A senate inquiry into the grass-fed cattle levy has delivered seven recommendations for an overhaul of the tax.
The levy system has been criticised as lacking transparency, chair of the committee, Western Australian Labor Senator Glenn Sterle told ABC Rural.
The first recommendation is that Chief amongst them is that a producer-owned body be established to be in charge of how levies are spent.
“It would have to be a democratically elected body. There is no democracy there now.” Sterle said.
“But that all ties in with the levy collection, so everyone knows who sells what, so there's no make-up of numbers.
The remaining recommendations are as follows:
- The committee recommends the establishment of a cost-effective, automated cattle transaction levy system.

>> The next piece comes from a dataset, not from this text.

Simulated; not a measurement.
{"material": "CoSi on AlGaN₂(0001)", "family": "contacts to nitride semiconductors", "design": {"semiconductor": "AlGaN2", "face": "(0001)", "contact": "CoSi"}, "name": "CoSi on AlGaN₂(0001)", "semiconductor": "AlGaN2", "semiconductor_face": "(0001)", "contact": "CoSi", "contact_structure": "FeSi type", "contact_space_group": "P2_13", "spin": "none, so any magnetic order is left out", "terminating_element": null, "segregated_element": null, "method": "Periodic cells of alternating semiconductor and contact, each with two interfaces and its own orientation of the contact, which takes the strain. The learned potential PET-MAD chose each cell's endings and arrangement. Our DFT code then relaxed all but the semiconductor's middle in r²SCAN (PAW, 480 eV). A barrier joins r²SCAN's Fermi level to the bulk's HSE06 band edges through the electrostatic potential in that middle, with spin–orbit coupling in the valence edge. It is the named face's, and the interface energy is the mean of that face's and the opposite one's. The interface energy is against the bulk semiconductor and the strained contact, whose strain energy is the learned potential's, at the chemical potentials given, which are in the middle of any range that is left free, and against the pure element for any added atoms. That with no reservoir has each cell at the potentials that favour it least, of those that the two crystals allow with the difference between the two mixed elements held as given. A relaxation has settled once its forces are under 0.12 eV/Å and the next step promises under 0.03 eV, or once they are under 0.35 eV/Å and two steps have gained under 0.03 eV.", "check_against_measurements": {"summary": "This method failed its comparison with measurements on such contacts. Against published electron barriers of 13 contacts on GaN and AlN, it was 1.16 eV off (root mean square), though studies of n-type and p-type layers differ by more than that among themselves. Within one study, the difference between two contacts was 1.00 eV off, which is worse than the 0.42 eV of predicting none. AlGaN₂, BN, most compounds and interface energies are unchecked. That comparison came before the search was made to favour stoichiometric faces, and a rerun of most of its cases was still worse than predicting none. The calculated gaps of GaN and AlN are 3.15 and 5.61 eV, against a measured 3.43 (Liu et al., MRS Proceedings) and 6.02 (Physical Review B 82, 075208, 2010). So these values are this method's, and aren't known to be a real contact's.", "properties": {}}, "notes": ["across this face the ordered alloy is a stack of pure planes, and each face is tried with only three of its four endings, so which parent compound's layer the contact meets, and a surplus of up to a plane, needn't be a preference", "on this polar face the barrier is rough, as the potential's slope in the semiconductor's middle is followed in a straight line to the face", "every interface is clean and at 0 K; the search lets the outer 3 to 4 Å of each crystal mix, which for a reactive metal can take up most or all of the contact, as that may be only 11 Å thick", "the search is short and can miss the lowest arrangement, and the barriers have no image lowering or band bending", "the k-mesh is shifted to leave out the zone's centre, so states at a band's very edge aren't sampled; a negative barrier means that the Fermi level lies in the band, and its size is rough", "VASP supplied the band edges' small steps from the k-mesh to the true extrema, and the spin–orbit shift", "the two mixed elements' chemical potentials differ as the energies of formation of AlN and GaN do, or as nearly as the contact allows", "in choosing the cells, any more or less N than a stoichiometric face has was priced at whichever end of the semiconductor's range of chemical potentials favours it least", "AlGaN₂ is an ordered crystal, which stands for the alloy with equal parts", "the search could add or remove outer atoms, so the element that meets the contact needn't be the one that usually ends this face"], "caution": "Some of these results are doubtful; see the notes after them.", "electron_barrier_eV": 0.74, "hole_barrier_eV": 3.45, "hse06_band_gap_eV": 4.18, "interface_energy_J_per_m2": 1.9, "interface_energy_with_no_reservoir_J_per_m2": 2.41, "values_are": "means over the cells", "cells_without_a_result": 0, "barrier_standard_error_eV": 0.93, "barrier_standard_error_is": "from these cells' scatter", "chemical_potentials_against_the_elements_eV": {"Al": -2.6, "Ga": -0.65, "N": -0.65, "Co": -0.49, "Si": -0.49}, "cells": [{"contact_face": "(111)", "contact_strains_percent": [1.5, 1.5], "area_angstrom2": 34.3, "formula": "Al16Co21Ga20N39Si24", "electron_barrier_eV": -0.19, "hole_barrier_eV": 4.38, "interface_energy_J_per_m2": 1.58, "rough_electron_barrier_at_the_opposite_face_eV": 0.69, "k_mesh": [6, 6, 1], "largest_force_eV_per_angstrom": 0.064, "relaxation_settled": true, "thickest_mixed_layer_angstrom": 0.3, "contact_atoms": 45, "contact_atoms_over_3.6_angstrom_from_the_semiconductors": 25, "structure_from_the_learned_potential": {"lattice_angstrom": [[6.291, 0.0, 0.0], [-3.145, 5.448, 0.0], [-1.67, -1.01, 38.757]], "species": ["Co", "Si", "Si", "Si", "Co", "Co", "Co", "Co", "N", "N", "Si", "Si", "Si", "Si", "N", "N", "N", "N", "Ga", "Ga", "Ga", "Ga", "N", "N", "N", "N", "Al", "Al", "Al", "Al", "N", "N", "N", "N", "Ga", "Ga", "Ga", "Ga", "N", "N", "N", "N", "Al", "Al", "Al", "Al", "N", "N", "N", "N", "Ga", "Ga", "Ga", "Ga", "N", "N", "N", "N", "Al", "Al", "Al", "Al", "N", "N", "N", "N", "Ga", "Ga", "Ga", "Ga", "Al", "N", "N", "N", "N", "Al", "Al", "Al", "N", "N", "N", "Ga", "Ga", "Ga", "Ga", "N", "N", "Si", "Co", "Si", "Si", "Si", "Co", "Co", "Co", "Si", "Co", "Si", "Si", "Si", "Co", "Co", "Co", "Si", "Co", "Si", "Si", "Si", "Co", "Co", "Co", "Si", "Co", "Si", "Si", "Si", "Co", "Co", "Co", "Si"], "cartesian_positions_angstrom": [[3.25, 0.078, -15.809], [3.903, 2.213, -15.113], [1.642, 3.983, -15.093], [-1.959, 4.958, -15.042], [5.496, 0.599, -14.508], [1.665, 1.788, -14.485], [-0.292, 3.584, -13.779], [3.268, 3.679, -13.503], [4.736, 0.822, -12.618], [1.627, 1.012, -12.606], [-0.022, 5.413, -12.435], [1.554, 2.798, -12.379], [0.073, 0.027, -12.318], [4.674, 2.567, -12.323], [-0.01, 5.409, -10.595], [1.547, 2.782, -10.552], [4.716, 2.696, -10.539], [0.034, 0.009, -10.516], [3.109, 1.795, -9.877], [-1.563, 4.517, -9.848], [1.578, 4.575, -9.846], [0.013, 1.824, -9.827], [3.137, 1.81, -7.936], [-1.569, 4.532, -7.915], [1.575, 4.549, -7.913], [0.003, 1.818, -7.904], [4.713, 2.719, -7.309], [1.575, 2.73, -7.307], [-3.141, 5.446, -7.303], [-0.002, 5.446, -7.304], [0.001, 0.0, -5.435], [-1.577, 2.722, -5.438], [3.143, 0.001, -5.436], [1.573, 2.726, -5.437], [1.572, 4.542, -4.748], [3.143, 1.817, -4.746], [-1.573, 4.539, -4.748], [-0.001, 1.818, -4.75], [1.573, 4.54, -2.798], [3.145, 1.816, -2.798], [-1.573, 4.54, -2.798], [0.0, 1.816, -2.798], [0.0, 0.0, -2.226], [-1.573, 2.724, -2.226], [3.145, 0.0, -2.226], [1.573, 2.724, -2.226], [0.0, 0.0, -0.334], [-1.573, 2.724, -0.334], [3.145, 0.0, -0.334], [1.573, 2.724, -0.334], [1.573, 4.54, 0.334], [3.145, 1.816, 0.334], [-1.573, 4.54, 0.334], [0.0, 1.816, 0.334], [1.573, 4.54, 2.3], [3.145, 1.816, 2.3], [-1.573, 4.54, 2.3], [0.0, 1.816, 2.3], [0.0, 0.0, 2.872], [-1.573, 2.724, 2.872], [3.145, 0.0, 2.872], [1.573, 2.724, 2.872], [0.01, -0.004, 4.771], [-1.576, 2.736, 4.771], [3.134, -0.004, 4.771], [1.571, 2.725, 4.842], [1.572, 4.583, 5.393], [3.179, 1.796, 5.393], [-1.573, 4.541, 5.463], [-0.037, 1.798, 5.392], [1.573, 2.725, 7.497], [-0.015, 1.812, 7.401], [1.575, 4.557, 7.399], [-1.573, 4.54, 7.431], [3.158, 1.805, 7.401], [-1.578, 2.722, 8.019], [0.003, 5.446, 8.02], [-3.146, 5.454, 8.02], [-1.589, 2.718, 9.885], [0.011, 5.44, 9.886], [-3.146, 5.464, 9.883], [3.344, 1.687, 10.878], [-1.575, 4.542, 10.487], [-0.213, 1.708, 10.872], [1.584, 4.776, 10.873], [1.57, 2.721, 11.09], [-1.574, 4.54, 12.407], [1.567, 2.729, 12.84], [4.716, 0.908, 12.904], [-1.072, 3.085, 13.45], [2.579, 0.255, 13.452], [3.207, 4.832, 13.451], [3.133, 2.643, 14.381], [0.855, 4.122, 14.386], [0.718, 1.412, 14.381], [4.715, 0.907, 15.171], [-1.576, 4.542, 15.436], [2.173, 1.225, 16.12], [-0.033, 2.952, 16.123], [2.566, 3.998, 16.122], [0.007, 0.781, 16.876], [0.666, 5.049, 16.877], [4.032, 2.342, 16.875], [-1.578, 4.542, 17.69], [1.571, 2.724, 17.945], [2.161, 4.87, 18.632], [3.131, 1.138, 18.629], [-0.585, 2.164, 18.631], [0.004, 4.416, 19.365], [3.816, 3.235, 19.369], [0.882, 0.521, 19.375], [1.571, 2.719, 20.204], [4.709, 0.91, 20.437], [-0.99, 3.052, 21.148], [3.13, 4.766, 21.166], [2.556, 0.336, 21.144], [3.153, 2.583, 21.878], [0.672, 1.399, 21.865], [0.875, 4.151, 21.845], [4.686, 0.943, 22.722]]}, "structure_relaxed_in_r2scan": {"lattice_angstrom": [[6.291, 0.0, 0.0], [-3.145, 5.448, 0.0], [-1.593, -0.951, 38.746]], "species": ["Co", "Si", "Si", "Si", "Co", "Co", "Co", "Co", "N", "N", "Si", "Si", "Si", "Si", "N", "N", "N", "N", "Ga", "Ga", "Ga", "Ga", "N", "N", "N", "N", "Al", "Al", "Al", "Al", "N", "N", "N", "N", "Ga", "Ga", "Ga", "Ga", "N", "N", "N", "N", "Al", "Al", "Al", "Al", "N", "N", "N", "N", "Ga", "Ga", "Ga", "Ga", "N", "N", "N", "N", "Al", "Al", "Al", "Al", "N", "N", "N", "N", "Ga",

- legislation be changed so that levies paid by processors are recognised as processor (or slaughter) levies and not as producer (or cattle transaction) levies.
- The Australian National Audit Office conduct an audit of the cattle transaction levy system, tracing the levy from inception and focusing on the revenue from, and expenditure of, the respective components of the levy.
- The Red Meat Advisory Council be dissolved and a new system is established to manage and disperse earnings from the Red Meat Industry Reserve Fund, in consultation with the industry.
- The status of the MLA Donor Company as an approved donor under the Australian Meat and Live-stock Industry Act 1997 is revoked.
- The Department of Agriculture, in consultation with the cattle industry, conduct an analysis of the benefits, costs and consequences of introducing legislation akin to the Packers and Stockyards Act 1921 and Livestock Mandatory Price Reporting Act 1999.